There might be intermediate techniques that are just pretty nice for alignment, produce a small but bounded capabilities uplift or qualitative improvement (for example, efficiently adjusting elements of model behaviour in response to natural language feedback, controlling what gets learned during the preference learning phase, reducing hallucinations), etc that could make sense to sell—but see caveats above!

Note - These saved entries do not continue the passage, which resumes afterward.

First-principles data

We ran r2SCAN on SrTa4O8 [Pmm2] and found that its bulk modulus K is 186 GPa.
We ran r²SCAN+rVV10 on MgGe2F6 [Pmn21] and found that its shear modulus μ is 23 GPa and its Young modulus is 55 GPa.
When ZnGa2TiN4 [I-42m] is calculated with HSE06, the E_form is -0.72 eV/atom.
When CuPd3O4 [Pmna] (temperature: 300) is calculated with HSE06 (remark: without scattering by spins), the highest principal lattice thermal conductivity at 300 K from the Peierls–Boltzmann equation with the HSE06 hybrid functional is 76.80 W/m·K, the orientation-averaged phonon thermal conductivity at 300 K excluding phonon-isotope scattering (BTE with the HSE06 hybrid functional) is 80.09 W/m·K, the a-axis lattice thermal conductivity at 300 K (BTE, HSE06) is 76.80 W/m·K, the bb component of the lattice thermal conductivity tensor at 300 K (BTE with HSE06 force constants) is 67.18 W/m·K and the phonon thermal conductivity along c at 300 K from Boltzmann transport calculations with the HSE06 hybrid functional is 75.40 W/m·K.
We ran phonons alone in PBEsol, with the spins held in order, at 300 K on Li3Mn4CoNi4Ge4 [P-43m] and found that its phonon contribution to the electrical resistivity at 300 K is 22.07 μΩ-cm and its mean free path of conduction electrons at 300 K limited by lattice vibrations alone is 9.9 nm.
We ran HSE06 with spin-orbit coupling on lead selenide (PbSe) [R-3m] and found that its bandgap calculated using HSE06 with SOC is 0.16 eV, its E_inv (HSE06, negative for inverted bands) is -0.18 eV and its HSE06 topological band gap is 0.16 eV.
We ran r²SCAN's bands fitted to HSE06's (with spin-orbit coupling) on GaGeAsTe [R3m] (temperature: 300, bands: hse06, carriers: electrons, doping: 19) and found that its HSE06+SOC band gap of the bands used is 0.50 eV.
When Na2YScSe4 [R-3m] is calculated with r2SCAN, the atomic volume is 24.3 Å³/atom.
We ran r2SCAN on TaFeB3 [Cmcm] and found that its E_form is -0.53 eV/atom.
We ran HSE06 on Si5C2N4 [P63cm] and found that its calculated direct gap Eg^dir is 4.75 eV, its crystal density is 3.12 g/cm3 and its energy above the convex hull of competing phases is 27 meV atom⁻¹.
We ran r²SCAN+U on Mg2VO3 [Immm] and found that its atomic volume is 9.6 Å³/atom.
We ran r2SCAN on LaYTi2O5S2 [P4/nmm] and found that its εs is 63.9.
When InS4 [I-4] is calculated with r2SCAN, the 58.4 nm reflectivity calculated with time-dependent DFT is 2.5 %, the 30.4 nm reflectivity calculated with time-dependent DFT is 0.06 %, the TD-DFT optical penetration depth δp at λ = 58.4 nm is 26.3 nm, the TD-DFT optical penetration depth δp at λ = 30.4 nm is 109.7 nm and the ratio of the absorption depth at 30.4 nm to that at 58.4 nm is 4.2.
When Zr2TiO6 [Pbcn] is calculated with r2SCAN, the calculated band-gap energy is 3.79 eV.
When PaGeTe [P4/nmm] is calculated with optB86b-vdW, the magnetic moment is 0.00 μB/atom.
When RuSe [P63/mmc] is calculated with HSE06, the calculated band-gap energy is 0.00 eV.
When ScPt2Al [P63/mmc] is calculated with r2SCAN, the calculated band-gap energy is 0.00 eV.
We ran PBEsol on Ni4Be4P [R3m] and found that its bulk modulus K is 182 GPa.
We ran r2SCAN on the (230) surface of ZnGaAlGeN4 [Pc] and found that its surface energy σ is 2.00 J m⁻².
When PaAs [Fm-3m] is calculated with r2SCAN, the crystal density is 10.52 g/cm3, the energy above the convex hull of competing phases is -166 meV atom⁻¹, the crystal binding energy relative to isolated atoms is 5.83 eV/atom and the total density of states (TDOS) at EF is 0.82 per eV per atom.
We ran r2SCAN on Mo2Be2C3 [P63/mmc] and found that its bulk modulus K is 303 GPa.
We ran a photodiode's simulation (drift-diffusion, with HSE06's gap and AMSET on r²SCAN's bands) on sillenite Bi12GeO20 (wavelength: 248, thickness: 2000, diameter: 50, bias: 3, gap: HSE06, bands: semilocal) and found that its photodiode 3 dB bandwidth is 0.86 GHz, its QE (λ = 248 nm) is 100 %, its product of 3 dB bandwidth and QE is 0.86 GHz and its saturation photocurrent density is 155.8 A/cm².
We ran r2SCAN on BaLa2NbN4F [I4/mcm] and found that its E_form is -1.92 eV/atom.
When KAgTa2Si4O14 [P21] is calculated with r2SCAN, the E_form is -2.82 eV/atom.
We ran HSE06 on WNF [P63mc] and found that its calculated band-gap energy is 0.00 eV.
When ThSi2-type barium digermanide (spin-orbit: if heavy) is calculated with r2SCAN, the logarithmic average phonon frequency ω_log in r2SCAN, including any spin-orbit correction is 10.3 meV, the clean-limit London penetration depth (r2SCAN, with any spin-orbit correction) is 98 nm, the superconducting coherence length in the clean limit is 66 nm, the relative spread of the superconducting gap over the Fermi surface (r2SCAN, with any SOC correction) is 31 % and the λep⟨(ħω)²⟩ in r²SCAN, including any correction for spin–orbit coupling is 126 meV².
We ran HSE06 on AlSi2P [R3m] and found that its atomic volume is 20.4 Å³/atom.
We ran r2SCAN on Cs6Sn43H6 [R32] and found that its bulk modulus K is 27 GPa.
We ran AMSET without the carriers' screening of phonons (r²SCAN's bands fitted to HSE06's, with spin-orbit coupling) on BeCdSi2P4 [I-4] and found that its μn at 600 K from AMSET is 115 cm2/V·s, its AMSET power factor at 600 K and optimal electron doping is 43.3 μW/(cm K²), its Seebeck coefficient calculated with AMSET at 600 K and an electron concentration of 10¹⁹ cm⁻³ is -409 uV/K, its maximum figure of merit zT under electron doping at 600 K using an assumed lattice thermal conductivity is 1.36, its second-best-axis μn at 600 K computed with AMSET is 100 cm2/V·s and its electron POP scattering rate at 600 K (undoped crystal) is 27.6 per ps.
We ran r2SCAN on Cu5Te4 [Pmm2] (wavelength: 633, thickness: 10) and found that its smallest principal plasma frequency ħω_p is 2.58 eV, its ratio of the two largest principal plasma energies (smaller/larger) is 0.97, its width of the transparency window above the lowest plasmon is 0.00 eV, its optical reflectance for 633 nm light is 46 %, its −Re(ε)/Im(ε) at a wavelength of 633 nm is 0.60 and its lightness in CIE L*a*b* colour space is 53.
When TlCu2VTe4 [Cc] is calculated with r²SCAN+rVV10, the magnetic moment is 0.00 μB/atom.
When DyCu2Al2 [I4/mmm] is calculated with PBEsol, the atomic volume is 16.7 Å³/atom.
{"compound": "amorphous La–Hf–Zr–Sc–O (18.2 at.% La, 8.5 at.% Hf, 5.9 at.% Zr, 4.5 at.% Sc and 62.9 at.% O)", "method": "DFT-r2SCAN", "remark": "a learned potential made the glass", "static relative permittivity": 22.4}
{"compound": "amorphous Hf–Si–O–N (20 at.% Hf, 16.3 at.% Si, 45.9 at.% O and 17.8 at.% N)", "method": "DFT-r2SCAN", "remark": "a learned potential made the glass", "static relative permittivity": 12.7}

asking employees to sign non-disparagement agreements and in some cases secret non-disparagement agreements) this puts you in a tricky position as an organization I feel like I could trust to be reasonably responsive to evidence of the actual risks here
Fair. I don’t think it would be appropriate to get into the details here (though we no longer have non-disparagements in our default paperwork). I realise that’s a barrier to you trusting us and am willing to take that hit right now, but hope that our future actions will vouch for us.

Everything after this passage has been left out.